Now, BATS Global Markets says it says it has 2,000 “unique order type combinations” on its two national exchanges. And other exchanges keep coming up with additional order types to compete and take order flow away from each other.
Mathisson, now the head of U.S. equity trading at Credit Suisse, says the Securities and Exchange Commission could resolve the problem by mandating a handful of “universal order types” that all exchanges would offer.
The only new type of order that an exchange likely would need beyond those in existence in 1992, he said, would be a “pegged” order type that would allow a buy or sell order to be tied to the movement, say, of the midpoint between the national best bid and offer. That’s needed, he said, because of how fast technology now allows prices to move.
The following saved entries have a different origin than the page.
## magnesium hexafluorozirconate (P4₂/m)
r2SCAN+rVV10 results
mass density: 4.36 g/cm^3
energy above the lowest-energy combination of other phases: 25 meV atom⁻¹
atomisation energy per atom: 5.62 eV/atom

## gadolinium ruthenium germanide (GdRu₂Ge₂) (I4/mmm)
r²SCAN results
calculated electronic band gap: 0.00 eV

## vanadium oxyphosphate (P4/nmm)
r2SCAN+rVV10 results
mean atomic volume: 11.4 A^3/atom
expt.: VO(PO4) (Pnma): volume 11.87 Å³/atom (diffraction)

## niobium tetrabromide (Cmce)
r2SCAN+rVV10 results
calculated electronic band gap: 0.62 eV

## intermetallic YPdTl (P6̄2m)
r²SCAN results
magnetization M: 0.00 μB per atom

## EuGd₂O₄Br (P4/mmm)
PBE results
mean atomic volume: 18.3 A^3/atom

## rosiaite-type calcium metaantimonate
HSE06 results
calculated electronic band gap: 4.82 eV
expt.: band gap 5.0 eV (powder, optical)

## tin(II) chloride (P2₁/c)
r2SCAN+rVV10 results
frequency of the softest optical mode at the Brillouin-zone center: 32 cm-1
maximum zone-center phonon frequency with LO-TO splitting: 269 cm-1

## chromium iron cobalt boride (CrFeCoB₄) (Imm2)
PBE results
shear modulus: 173 GPa
elastic modulus: 435 GPa

## lithium gallium oxide (P4/mmm)
PBE results
mean atomic volume: 8.7 A^3/atom
expt.: LiGaO2 (Pna21): volume 10.75 Å³/atom (diffraction)

## Fe₅O₆(OH)₂ (Imm2)
r²SCAN results
mean atomic volume: 9.9 A^3/atom

## thulium(III) telluride (Fddd)
HSE06 results
remark: 4f levels left out
calculated electronic band gap: 1.10 eV

## intermetallic YNi₂In (Fm3̄m)
r²SCAN results
E_form: -0.36 eV/atom

## SiH₂IF (Cmc2₁)
r2SCAN+D4 results
mean atomic volume: 21.6 A^3/atom

## lanthanum titanium iodide (LaTiI₆) (R3)
r2SCAN+rVV10 results
mass density: 4.79 g/cm^3
energy above the lowest-energy combination of other phases: 60 meV atom⁻¹
atomisation energy per atom: 3.54 eV/atom

## CdI2-type VI2 (P-3m1)
HSE06 results
calculated electronic band gap: 3.82 eV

Pegging would reduce the amount of cancellations and re-creation of orders that might be necessary.
Mathisson’s comments came at a discussion of self-regulation in securities markets held by the Securities Industry and Financial Markets Association Wednesday in New York.
Credit Suisse operates a pool of buy and sell orders called Crossfinder that allows anonymous trading and a Light Pool that is its version of a lit venue, with openly displayed prices like an exchange. Light Pool caters to long-term investors, such as mutual funds.
But Credit Suisse, as a broker, can’t post its quotes directly to the consolidated feed, he noted. Instead, the firm has to send them to the tape through the National Stock Exchange.
His firm, he said, would be interested in turning its alternative trading systems into exchanges. But is blocked by a limit on how much ownership a broker can take in an exchange, currently 20 percent.
He suggested that a unified set of rules be created for what he called “market centers,’’ that would replace the separate set of rules that govern exchanges and alternative trading systems.
These “ATS-plus, Exchange-minus” centers, as Davis Polk & Wardwell partner Annette L. Nazareth characterized them, would level the playing field between brokers and exchanges, Mathisson said, which have become contentious.
Roughly 35 percent of all equity trading now occurs off exchange. And exchanges are campaigning the SEC to help bring it back.
Exchanges have increasingly turned to the Financial Regulatory Authority to take over the examination of their members, a critical part of their “self-regulatory” responsibility, noted Thomas McManus, chief regulatory officer at Direct Edge. Once Direct Edge hands that off to FINRA, roughly 90 percent of that facet of ‘self-regulation’ will be handled by FINRA, even if the decisions made on recommendations from those examinations remain the responsibility of exchanges.
In any event, the regulatory function could be jobbed out, to an independent authority. And whether brokers or existing exchange companies were operating ‘market centers,’’ they each would be responsible for their operations and the liability that comes with failures, such as a breakdown in a stock offering, Mathisson said.
Should that liability lead to a failure of a market center, “market forces would fill the void,’’ said Michael J. Masone, director and counsel at the equities division at Citigroup Capital Markets.
In the initial offering of Facebook stock last year, the Nasdaq Stock Market had regulatory immunity, for instance, in paying out for all the losses engendered by faulty pricing of those shares.
UBS, another large Swiss broker, contends it paid out $350 million, as a result. Nasdaq’s compensation plan, for all affected parties, only calls for a payout of $62 million.
Removing that immunity and creating a single set of rules would make it possible to reduce complexity.
The permutations on order types would, for instance, go into algorithms that market makers, brokers or trading firms used, Mathisson suggested. And you wouldn’t even need order type approval, if there were one set of rules, privileges and economics under a “market center” system. And a handful of “universal order types” mandated by that set of rules.
“You don’t need 150 order types at a market center,” Mathisson said.